Heartwarming -- But Needs More Static
Nothing too terrible or too wonderful happens in this poignant movie about the bond between a white high school football coach and a mentally retarded black man nicknamed Radio. Like its title character, the film -- set in 1976 in a small South Carolina town -- broadcasts at a low, pleasant frequency.
Radio was "inspired by a true story" and since it's not particularly inspired, nagging questions arise. The filmmakers get credit for resisting sensationalism, yet too many potentially dramatic moments happen off-camera, such as the inciting incident when members of the football squad hog-tie Radio and lock him in a shed. Chiefly missing is a dramatically compelling motivation for the coach, staunchly played by Ed Harris, to take Radio under his wing. That he even needs a reason to make Radio an integral part of the team and incorporate him into school life is a cynical point.
Still, you keep wondering whether Coach is plain lonely. Having a wife and daughter he neglects, does he yearn for a son? The school principal expresses everyone's fear that Radio is just a glorified mascot. An explanation is eventually offered but it's not completely satisfying.

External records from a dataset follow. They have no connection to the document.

Approximate values: calculated results with some random noise added.

For substitutional Se on the As site at the In0.5Al0.5As/In0.5Ga0.5As(001) interface (impurity sheet density 0.72×10¹⁴ cm⁻²), the approximate DFT-r2SCAN interface segregation energy with respect to a bulk-like site in In0.5Ga0.5As is about -0.03 eV.
Density functional theory with approximate DFT-r2SCAN puts the 3D migration barrier for Sb(i) diffusion in 3C-carborundum (F-43m, triply positive) (remark: r2SCAN's barrier changed by -0.59 eV from the smaller supercell to the larger, so it may not be converged in the cell's size; In r2SCAN a form with the displaced host atom further from the guest, or the host further rearranged, lies up to 0.5 eV below the lowest compact form) at 3.6 eV.
The migration energy (E_m) parallel to [0 0 1] obtained with approximate DFT-HSE06 for interstitial vanadium diffusion in β-gallium sesquioxide (C2/m, triply positive, unpaired electrons: 2) (remark: In r2SCAN a form with the displaced host atom further from the guest, or the host further rearranged, lies up to 0.2 eV below the lowest compact form) is about 0.7 eV.
In the case of YOI on SnS2, the conduction band offset E_c(YOI) − E_c(SnS2) from approximate r²SCAN+rVV10 with HSE06 band edges is about 2.4 eV.
Within approximate DFT-HSE06, the binding energy E_b for neutral defects (isolated defects minus complex) for Ge(Ga)-Fe(Ga) in GaN (gallium mononitride) comes to about 0.79 eV.
Going by approximate DFT-HSE06, the binding energy E_b for neutral defects (isolated defects minus complex) for H(i)-C(Si) in beta-trisilicon tetranitride should be 2.1 eV.
Entry for the interface of AlAs on GaAs(001): approximate DFT-r2SCAN conduction band offset E_c(AlAs) − E_c(GaAs) = about 0.36 eV.
The approximate DFT-r2SCAN result for the upper bound for the barrier height of long-range 3-D migration of Si migration by the vacancy mechanism in AlN (P63mc, wurtzite, on Al's site, paired with a vacancy of Al, charge -2) is 3.67 eV.
Approximate HSE06+SOC valence band offset E_v(In0.1875Al0.8125P) − E_v(In0.375Al0.625P) for the junction between In0.1875Al0.8125P and In0.375Al0.625P, coherently strained to (001)-oriented GaAs0.875P0.125: -0.25 eV.
As for B replacing Al or Ga at the interface of AlN grown on GaN(0001) (impurity sheet density 2.85×10¹⁴ cm⁻²), the interface segregation energy with respect to a bulk-like site in GaN with approximate DFT-HSE06 comes out at about 0.0 eV.
As for Mg dissolved in Au at 900 K, the grain boundary segregation free energy with approximate DFT-r2SCAN comes out at -0.26 eV.
The approximate r²SCAN (Ansatz, on a learned potential's structure, mesh ang: 24) prediction for the grain boundary segregation energy per defect of a Σ5(210) grain boundary in Ir with substitutional Cl at the loose site is about -2.32 eV.
The table lists the approximate DFT-r2SCAN solute segregation energy ΔE_seg referenced to a bulk-like site in Si for the Si0.5Ge0.5/Si(111) heterojunction with Zn on an interfacial Ge or Si site (impurity sheet density 1.95×10¹⁴ cm⁻²) (remark: the alloy is an ordered stand-in) as -0.50 eV.
In approximate r²SCAN (Ansatz, on a learned potential's structure, mesh ang: 32), the grain boundary segregation energy per defect associated with a Σ13(134) grain boundary in Mo with a vacancy at the tight site in a 2-fold supercell is about -0.19 eV.
If you need the valence band offset E_v(In0.875Al0.125As0.5625P0.4375) − E_v(InP) for In0.875Al0.125As0.5625P0.4375/InP on InP(001), approximate HSE06+SOC gives 0.20 eV.
The interface segregation energy with respect to a bulk-like site in GaN that approximate DFT-r2SCAN assigns to substitutional P on the N site at the In0.25Ga0.75N/GaN(0001) interface (impurity sheet density 2.85×10¹⁴ cm⁻²) is about -0.4 eV.
Density functional theory with approximate DFT-r2SCAN puts the interface segregation energy with respect to a bulk-like site in In0.5Ga0.5As for substitutional Te on the As site at the In0.5Al0.5As/In0.5Ga0.5As(001) interface (impurity sheet density 0.72×10¹⁴ cm⁻²) at 0.13 eV.

Calculated results with some random noise added

Formula	Symmetry	System	Theory	Remark	Result
α-quartz silicon dioxide	-	migration of the Na interstitial, 1+ charge state	approximate r2SCAN	-	E_m along [0 0 1] 0.33 eV
zinc-blende boron nitride	-	migration of the Li interstitial, 1+ charge state	approximate r2SCAN	-	energy barrier for three-dimensional migration 1.97 eV
ordered ferroelectric HZO	-	migration of the Ti interstitial, 4+ charge state	approximate r2SCAN	The lowest form's or the saddle's largest moves, in the smaller cell and then in HSE06, add up to over 0.8 Å, so HSE06's value is less sure	E_m along [1 0 0] 2.92 eV
rhombohedral LAO	-	vacancy-mediated F diffusion on the O sublattice, 1+ charge state	approximate r2SCAN	At the highest saddle the closed shell isn't the lowest electronic state	energy barrier for three-dimensional migration 3.04 eV
SnO	P4/nmm	Al migration by the interstitial mechanism, tetragonal, charge +3	approximate r2SCAN	The lowest form's or the saddle's largest moves, in the smaller cell and then in HSE06, add up to over 0.8 Å, so HSE06's value is less sure	(0 0 1) in-plane migration barrier 2.22 eV
Y2O3	Ia-3	Cl migration by the vacancy mechanism, bixbyite, on O's site, paired with a vacancy of O, charge +1	approximate HSE06	At the highest saddle the closed shell isn't the lowest electronic state; If the spin changes on the way, to 2 unpaired electrons, the barrier in r2SCAN could be as low as 2.29 eV	energy barrier for three-dimensional migration 2.38 eV
ordered zinc-blende InGaAs2	-	migration of the Sn interstitial, 2+ charge state	approximate r2SCAN	In r2SCAN a form with the displaced host atom further from the guest, or the host further rearranged, lies up to 0.1 eV below the lowest compact form	(0 0 1) in-plane migration barrier 0.65 eV
GaSb	F-43m	Ag migration by the interstitial mechanism, zinc-blende, charge +1	approximate HSE06	-	energy barrier for three-dimensional migration 0.02 eV
β-silicon nitride	-	migration of the Fe interstitial, neutral charge state, unpaired electrons: 2	approximate HSE06	-	E_m along [0 0 1] 0.9 eV
diamond-cubic carbon	-	migration of the Ar interstitial, neutral charge state	approximate r2SCAN	At the highest saddle the closed shell isn't the lowest electronic state	energy barrier for three-dimensional migration 3.17 eV
hexagonal lanthana	-	migration of the Mo interstitial, 2+ charge state	approximate r2SCAN	The lowest form's or the saddle's largest moves, in the smaller cell and then in HSE06, add up to over 0.8 Å, so HSE06's value is less sure; If the spin changes on the way, to 2 unpaired electrons, the barrier in r2SCAN could be as low as 2.43 eV; If the spin changes on the way, to 2 unpaired electrons, the barrier in HSE06 could be as low as 2.43 eV	(0 0 1) in-plane migration barrier 2.73 eV
Ta	Im-3m	In migration by the vacancy mechanism, bcc, on Ta's site, paired with a vacancy of Ta	approximate r2SCAN	-	energy barrier for three-dimensional migration 1.22 eV
ZnO	P63mc	Ru migration by the interstitial mechanism, wurtzite, charge +3, unpaired electrons: 1	approximate r2SCAN	The search reached its limit of time before it had tried every likely hop, so a lower path is likelier than usual	energy barrier for three-dimensional migration 0.96 eV
HfSiO4	I41/amd	F migration by the interstitial mechanism, zircon-type, charge -1	approximate r2SCAN	-	E_m along [0 0 1] 0.52 eV
NiSi2	Fm-3m	Ga migration by the vacancy mechanism, fluorite-type, on Ni's site, paired with a vacancy of Ni	approximate r2SCAN	In r2SCAN the search met a form with two or more host atoms on other elements' sites, 3.3 eV under the path's top; The r2SCAN search in 96 sites also met a path whose top is at only about 3.0 eV	energy barrier for three-dimensional migration 4.21 eV
zinc-blende ZnTe	-	migration of the Mn interstitial, 2+ charge state, unpaired electrons: 5	approximate r2SCAN	-	energy barrier for three-dimensional migration 0.32 eV
α-quartz germania	-	migration of the P interstitial, 1- charge state	approximate HSE06	In r2SCAN a form with the displaced host atom further from the guest, or the host further rearranged, lies up to 0.3 eV below the lowest compact form	energy barrier for three-dimensional migration 1.94 eV
polar orthorhombic hafnia	-	migration of the Si interstitial, neutral charge state	approximate r2SCAN	-	E_m along [0 0 1] 1.49 eV
zinc-blende aluminum arsenide	-	migration of the B interstitial, 1+ charge state	approximate r2SCAN	-	energy barrier for three-dimensional migration 0.12 eV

Race and religion are downplayed, and it's a good bet both figured more prominently in real-life events. The movie argues that Coach is simply doing the right thing, engaging in everyday acts of charity and reaping altruism's rewards. Noble sentiments that don’t translate into stirring cinema.
Certainly no one could resist this guy. Cuba Gooding Jr. projects a cuddly life force brimming with enthusiasm. The only one immune to Radio's charm is the only townsperson with a strong opinion about anything. During post-game meetings in the barbershop this lone disgruntled booster, whose son is a star athlete, complains that Radio is a distraction. Gooding's performance is nothing to be ashamed of but it's not Oscar material either. He's slack-jawed, with chipped, protruding teeth (courtesy of a prosthesis) and does this thing with his hands and fingers. At least his clothes aren't too small, like in most portrayals of the mentally or physically handicapped.
The music tells you what and when to feel but otherwise the ambling movie is too passive to be manipulative. While it ends on an emotional high (that surprisingly doesn't involve football), it doesn't tug shamelessly at your heartstrings. Too bad. Radio's story deserves to be told on a higher bandwidth.
(Released by Columbia Pictures and rated "PG" for mild language and thematic elements.)